A topic modeling study: The association between Yelp reviews' sentiment and restaurant closures

Which aspects of the feedback provided by Yelp customer reviews are associated with restaurant closures?

Motivation

Online customer reviews play a significant role in shaping how restaurants are perceived by consumers. When searching for new places to eat at, consumers may resort to customer review platforms, such as Yelp, to establish which of several would be worth giving a try. Therefore, the valence of a restaurant's reviews on several different aspects can impact its success, and ultimately, its survival. Restaurant closures are the endmost sign that a restaurant was unsuccessful as a business, something that can occur for several reasons. The aim of this project is then to explore which, if any, aspects of customer reviews are associated to restaurant closures. To do so, a sample of Yelp's restaurant reviews will be used.

Investigating the research question Which aspects of the feedback provided by Yelp customer reviews are associated with restaurant closures? is crucial, as the insights derived from it may help current and prospective restaurant owners in detecting potential threats to their establishments' survival. That is, restaurant owners can use our results to, for example, be able to identify warning signs of when their restaurant's survival might be at risk, establish which key areas warrant improvement to exceed customer expectations, and adjust their business strategies to address early signs of threats before they escalate into critical issues.

Data

The dataset used was Yelp Open Dataset, a public dataset provided by the review platform Yelp. This dataset was obtained via the following link: Yelp Open Dataset.

The dataset contains 5 subsets of data: business, review, checkin, tip, and user, but only the business, review, and checkin subsets were relevant for our study. The business subset contains general business data including location, attributes, categories, and information on whether restaurants are open or closed; the review subset contains full review texts and metadata; and the checkin subset contains comma-separated timestamps for every logged check-in of each restaurant.

Furthermore, the dataset contains millions of reviews on a variety of types of establishments, services, and experiences that lay outside the scope of our project. Thus, we constructed a balanced dataset that consists of a random sample of 5000 restaurant reviews, reviews_sampled.rds. This sample included 100 restaurants (50 of which open, and 50 of which closed) that each have at least 100 reviews since 2018. For closed restaurants, only reviews up to the date of the last check-in (i.e. while they were still active) were considered. For each restaurant, 50 reviews were randomly selected, resuting in the final sample of 5000 observations.

The table below summarizes the most important variables at this stage of the project:

Method

To answer our research question, which is of exploratory nature, we first conducted a sentiment analysis on the 5000- reviews sample. In order to do the sentiment analysis we created our own dictionary combining different techniques like reviewing clusters from BERTopic and word frequency tables on usefull identified themes. This allowed us to classify useful themes, variables and key words accross reviews.

● ● ● ● ●

- **Exercise**
According to the study of Yelp reviews and restaurant closures, which three subsets of the data were relevant?

● ● ● ● ●

Machine-learning estimates, not calculations

With surrogate HSE06, we obtain for a complex of In on the Hf sublattice and Fe at a site normally held by Hf at nearest-neighbour separation in polar orthorhombic HfO2 a fixed-charge binding energy (q = 0) of 0.3 eV.
Calculations on the first-neighbour pair formed by substitutional Ti on the B site and Sn on the B sublattice in cubic BN with estimated HSE06 yield an energy lowering upon pairing, Sn_B(0) + Ti_B(-1) → Sn_B–Ti_B(-1) of 1.54 eV.
Calculations on a C_Hf substitution paired with an O vacancy in zircon-type HfSiO4 with surrogate HSE06 yield a binding energy for C_Hf(-4) + v_O(0) → C_Hf–v_O(-4) of 1.73 eV.
Calculations on the V_Ga-Fe_i pair in cubic GaAs with ML-HSE06 yield a binding energy (positive if they attract) (v_Ga(-3) + Fe_i(+1) → v_Ga–Fe_i(-2)) of 1.67 eV.
With estimated HSE06, we obtain for K substituting for Ga and one H atom in an interstitial position on neighbouring sites in zinc-blende GaP a binding energy (positive if they attract) (between neutral defects) of 2.38 eV.
Calculations on Be occupying one Si site as a nearest neighbour of the Na interstitial in silicon with ML-estimated HSE06 yield a pair binding energy at total charge -1 of 0.95 eV.
Calculations on a nearest-neighbor pair of a Cu_i interstitial and an Al atom occupying a Ga site in wurtzite GaN (space group P63mc) with estimated HSE06 yield a binding energy of the pair in charge state +2 of 0.02 eV.
Calculations on Na on Al's site next to interstitial Li in theta-Al2O3 with surrogate HSE06 yield a reaction energy gain for Na_Al(0) + Li_i(+1) → Na_Al–Li_i(+1) of 0.54 eV.
With ML-estimated HSE06, we obtain for the La_Mg-V_Mg pair in rock-salt MgO a binding energy for all-neutral constituents of 6.75 eV.
With ML-HSE06, we obtain for a Ge_Hf substitution beside aluminum at a zirconium site in Hf0.5Zr0.5O2 in hafnia's polar orthorhombic form, with Hf and Zr in alternate (001) planes a binding energy for Al_Zr(-1) + Ge_Hf(-2) → Al_Zr–Ge_Hf(-3) of 0.07 eV.
With ML-predicted HSE06, we obtain for the nearest-neighbour pair of one Ge atom in place of a host Ti atom and N at a site normally held by O in anatase (TiO2) an association energy for Ge_Ti(0) + N_O(-1) → Ge_Ti–N_O(-1) of 0.16 eV.
With ML-HSE06, we obtain for a Ga atom occupying a La site next to Mg in place of one La atom in hexagonal La2O3 a binding energy (positive if they attract) (between neutral defects) of 0.28 eV.
With ML-predicted HSE06, we obtain for a complex of one F atom in an interstitial position and the Cd_W substitutional defect at nearest-neighbour separation in 2H-WS2 (space group P63/mmc) a pair binding energy at total charge 0 of 0.54 eV.
With ML-HSE06, we obtain for the Fe_i defect as a nearest neighbour of the N_i defect in β-Si3N4 (space group P63/m) a binding energy (attraction positive) for Fe_i(+1) + N_i(0) → Fe_i–N_i(+1) of 1.78 eV.
Calculations on Fe on the Ga sublattice in the first coordination shell of K at an interstitial site in monoclinic Ga2O3 with ML-estimated HSE06 yield a binding energy (positive if they attract) (Fe_Ga(-1) + K_i(+1) → Fe_Ga–K_i(0)) of 0.7 eV.
Calculations on As on In's site next to Sr on In's site in InGaZnO4 (space group P2/m) (an ordered alloy) with ML-predicted HSE06 yield a complex binding energy, As_In(+2) + Sr_In(0) → As_In–Sr_In(+2) of 0.55 eV.
With ML-estimated HSE06, we obtain for the B-on-Al substitution directly beside P occupying one Al site in wurtzite AlN (space group P63mc) a binding energy associated with B_Al(0) + P_Al(-2) → B_Al–P_Al(-2) of 0.77 eV.
Calculations on a H atom at an interstitial site beside As in place of one O atom in baddeleyite (ZrO2) with surrogate HSE06 yield a binding energy (positive if they attract) (As_O(+5) + H_i(+1) → As_O–H_i(+6)) of -0.41 eV.
Calculations on a nearest-neighbor pair of In in place of one Mo atom and Cl substituting for S in molybdenite (MoS2) (space group P63/mmc) with ML-predicted HSE06 yield a binding energy (positive if they attract) (Cl_S(+1) + In_Mo(-2) → Cl_S–In_Mo(-1)) of 1.36 eV.
Calculations on a complex of an extra, interstitial nitrogen atom and interstitial oxygen in diamond-cubic Ge (space group Fd-3m) with surrogate HSE06 yield a Fermi-level-dependent binding energy at the conduction band's bottom of 0.93 eV.
With ML-HSE06, we obtain for interstitial K next to interstitial Na in α-quartz SiO2 a binding energy (positive if they attract) (between neutral defects) of 3.65 eV.
With estimated HSE06, we obtain for Cd at a site normally held by In directly beside N on the O sublattice in bixbyite In2O3 a complex binding energy for total charge +4 of 2.38 eV.
Calculations on Fe occupying one B site adjacent to substitutional N on the As site in cubic BAs with ML-estimated HSE06 yield a binding energy for all-neutral constituents of 1.37 eV.
Calculations on substitutional antimony on the silicon sublattice next to a F_i interstitial in SiGe, ordered as zinc blende (the real alloy is random) with ML-estimated HSE06 yield a neutral complex dissociation energy of 1.5 eV.
With ML-estimated HSE06, we obtain for a vacancy of Se next to interstitial Cr in 2H-WSe2 (space group P63/mmc) a binding energy (positive if they attract) (v_Se(0) + Cr_i(+2) → v_Se–Cr_i(+2)) of 0.9 eV.
With estimated HSE06, we obtain for the Ta_Ga-Y_Ga pair in zinc-blende GaSb a neutral binding energy of 0.05 eV.
Calculations on the Ge_Si-S_O pair in sinoite (Si2N2O) with surrogate HSE06 yield a binding energy at E_F = mid-gap of 0.52 eV.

● ● ● ● ●

- **Written solution**
The business, review, and checkin subsets were relevant.